We considered the maximum and minimum air temperature, SST, and humidity to build models using ML. We collected data from 18 consecutive years (2000–2017); we obtained the temperature, rainfall, and humidity data from the Department of Statistics Malaysia and the SST data from the Malaysian Meteorological Department. Marine fish landing data were collected from the Department of Fisheries, Malaysia. For the interpretation of the ML model, individual states were combined into one dataset by mapping the states to numbers, where Selangor is 1, Terengganu is 2, Pahang is 3, Kedah is 4, and Perak is 5. We used the first 16 years (2000–2015) of data to validate the training of the model and the latest 2 years (2016–2017) of data to test the ML models. We used 65 random data points for training and 15 random data points for validation, and the data points were fragmented by the stratifying method so that all of the states exist in both datasets. We implemented the LR, DT and RF algorithms to generate predictions. For the DT and RF algorithms, the maximum depth was set to 7 to reduce data overfitting [15]. We used Python scikit-learn to implement the model and measured the R2 and NSE values to determine the predictive accuracy [16]. Both of these error objective functions expressed values between 0 and 1, and a value closer to 1 indicated a more accurate prediction. The NSE was the best objective function for evaluating the overall fit between the predictive and observed values [17]. Figure 1 shows the graph comparing 15 data points after implementing the 3 ML algorithms. Three values (years) from each state were plotted on the x-axis, and the observed values and those predicted by the 3 ML models were plotted on the y-axis. The RF and DT-based ML regression models produced values closer to the observed values, and they had better R2 (0.88 and 0.89, respectively) and NSE (0.7 and 0.8, respectively) values than the LR model (R2 = 0.6 and NSE = 0.3).

Fig. 1
figure 1

Three ML-based outputs for marine fish landings prediction using the validation dataset

Table 1 shows the predicted and observed results for the test dataset (2016–2017) as well as the error matrices. We found that the RF model output most closely resembles the observed dataset. Table 1 indicates that the LR model has a high bias, whereas DT and RF have comparatively improved prediction results with low bias. The results of the analysis of the 2017 data showed that LR resulted in negative values, indicating that the LR model has low predictive accuracy (R2 = 0.64 and NSE = 0.082). We also found that in 2016 and 2017, the DT model predicted the same values for different states, which is one of the drawbacks of employing a single DT (R2 = 0.89 and NSE = 0.84). Similar or identical inputs yielded a particular predicted value. Therefore, the RF model was used to average multiple DTs to improve the accuracy and reduce data overfitting. The R2 and NSE values of the RF model were 0.86 and 0.86, respectively, which were better than those of the other ML models with the testing dataset. Thus, according to this research, the RF regression model is suitable for predicting marine fish landings (tonnes) in the abovementioned Malaysian states.

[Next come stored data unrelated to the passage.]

Within r2SCAN, Nb3P6TeO24 (space group R3) is found to have a calculated least direct gap of 0.22 eV and a calculated band gap with spin-orbit coupling of 0.21 eV.

TiMo$_{3}$Fe$_{8}$ (space group P3m1, No. 156) was studied in r2SCAN, where its resistivity times mean free path along worst axis equals 19.7 ×10⁻¹⁶ Ω m² and its spin polarisation of current equals -38 %.

Within r²SCAN+rVV10, rhombohedral AuPd4Te8 (space group R-3m) is found to have an interband ε2 (0.5 eV) of 53, an interband ε2 (0.75 eV) of 46, an interband ε2 (1 eV) of 38, an interband ε2 (1.25 eV) of 38, an interband ε2 (1.5 eV) of 27 and an interband ε2 (2 eV) of 15.

HfTi$_{4}$Nb (space group P2$_{1}$/m, No. 11) was studied in r2SCAN, where its sizes of spin moments (with spin-orbit coupling, Ti) equals 0.85 μB and its sizes of spin moments (with spin-orbit coupling, Nb) equals 0.25 μB.

Zr$_{2}$TiAu (space group Ama2, No. 40) was studied in r2SCAN, where its log moment slope with log volume equals 3.59 and its hydrostatic bulk modulus equals 126 GPa.

Sc$_{5}$Hf$_{3}$N$_{8}$ (space group R$\bar{3}$m, No. 166) was studied in r2SCAN, where its width of hyperbolic range equals 0.00 eV and its mean interband ε2 from 800 to 2500 nm equals 0.85.

Within r2SCAN, Pt$_{3}$Al$_{2}$ (space group P$\bar{3}$m1, No. 164) is found to have a unscreened plasma energy of free electrons of 6.35 eV, a least unscreened plasma energy over polarisations of 6.19 eV, a lowest plasmon of 21.00 eV, a plasmonic quality −ε1/ε2 at 633 nm of 0.46, a sunlight absorbed by an opaque piece of 32 % and a daylight through a 10 nm film of 27 %.

Na$_{2}$Ni$_{5}$O$_{10}$ (space group P$\bar{1}$, No. 2) was studied in r²SCAN+U, where its volume equals 11.2 Å³ per atom.

CrTa$_{4}$Se$_{4}$ (space group Pbam, No. 55) was studied in r²SCAN+rVV10, where its nearest neighbours (Cr–Cr) equals 2.34 Å, its nearest neighbours (Cr–Ta) equals 2.62 Å and its nearest neighbours (Ta–Se) equals 2.64 Å.

K$_{2}$Ag$_{2}$ThTe$_{4}$ (space group C2/m, No. 12) was studied in r²SCAN+rVV10, where its elastic constant (C11) equals 57.2 GPa, its elastic constant (C12) equals 14.6 GPa, its elastic constant (C13) equals 18.1 GPa, its elastic constant (C22) equals 63.7 GPa, its elastic constant (C23) equals 18.3 GPa and its elastic constant (C33) equals 43.0 GPa.

Mg$_{2}$RhZn$_{6}$ (space group P4$_{2}$/mnm, No. 136) was studied in r2SCAN, where its states at the Fermi level equals 0.24 per eV per atom.

FrTlF$_{3}$ (space group Fm$\bar{3}$m, No. 225) was studied in r²SCAN + spin-orbit coupling, where its valence spin splitting equals 0.00 meV, its valence spin splitting coefficient α equals 0.00 eV Å, its conduction spin splitting equals 0.00 meV and its conduction spin splitting coefficient α equals 0.00 eV Å.

La$_{5}$Sn$_{13}$ (space group Immm, No. 71) was studied in r2SCAN, where its mean Bader charge (La) equals 1.36 e and its mean Bader charge (Sn) equals -0.52 e.

Within r2SCAN, Ti$_{2}$CuBi$_{3}$ (space group P$\bar{4}$m2, No. 115) is found to have a mean interband ε2 from 800 to 2500 nm of 29.

Within r2SCAN, Mg5InAl (space group P4/mmm) is found to have a volume of 23.2 Å³ per atom.

FeCoNi$_{2}$ (space group Cmmm, No. 65) was studied in r2SCAN, where its states at the Fermi level per eV per atom of its element (Fe 3d) equals 0.40, its states at the Fermi level per eV per atom of its element (Co 3d) equals 0.93 and its states at the Fermi level per eV per atom of its element (Ni 3d) equals 0.44.

Within r²SCAN+rVV10, La$_{3}$AsS$_{2}$ (space group Immm, No. 71) is found to have a field gradient Vzz (As) of -0.90 ×10²¹ V/m², a field gradient's asymmetry (As) of 0.31, a quadrupole coupling size (As) of 6.76 MHz, a highest NQR line (As) of 3.43 MHz, a field gradient Vzz (S) of -0.25 ×10²¹ V/m² and a field gradient's asymmetry (S) of 0.19.

RaPdCl$_{5}$ (space group Immm, No. 71) was studied in HSE06, where its calculated least direct gap equals 1.59 eV.

Within r2SCAN, YFeC2 (space group Cc) is found to have a mean Bader basin volume (Y) of 13.7 Å³, a mean Bader basin volume (Fe) of 12.8 Å³ and a mean Bader basin volume (C) of 11.4 Å³.

HfCrGa2 (space group Pnma) was studied in r2SCAN, where its states at the Fermi level equals 0.45 per eV per atom.

Cu$_{3}$Ti$_{3}$S$_{8}$ (space group R$\bar{3}$m, No. 166) was studied in r2SCAN, where its volume equals 17.7 Å³ per atom.

Rb$_{8}$Ga$_{5}$H$_{15}$ (space group Fd$\bar{3}$, No. 203) was studied in r2SCAN, where its nearest neighbours (Ga–H) equals 1.63 Å, its nearest neighbours (Ga–Ga) equals 2.46 Å and its nearest neighbours (Rb–H) equals 2.85 Å.

Within r2SCAN, Y$_{2}$MgPd$_{3}$Ge$_{4}$ (space group P$\bar{4}$m2, No. 115) is found to have an absorption of a small sphere in water (400 to 700 nm) of 19 μm²/μm³ and an absorption of a small sphere in water (700 to 1350 nm) of 7.2 μm²/μm³.

Ba$_{6}$Y$_{2}$Co$_{4}$O$_{15}$ (space group P2/c, No. 13) was studied in r²SCAN+U, where its shear modulus equals 44.7 GPa, its Young's modulus equals 115 GPa, its Poisson ratio equals 0.29, its density equals 5.62 g/cm³, its hydrostatic bulk modulus equals 91.7 GPa and its universal anisotropy index equals 0.08.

Table 1 Observed and predicted fish landing (tonnes) values and the corresponding error

Here, the NSE value for the RF model was 0.86, indicating a good fit [18]. The dataset contained all five major states in both the validation and testing phases. Thus, this research successfully predicted marine fish landings in five central states of Malaysia. Decision-makers in the fishery industry typically plan based on the fishing market’s resource requirements, which are highly dependent on accurate 1- to 2-year forecasts of fish landings [19]. Therefore, this predictive model can be a valuable component included in the construction of decision support systems for Malaysia’s fisheries sector.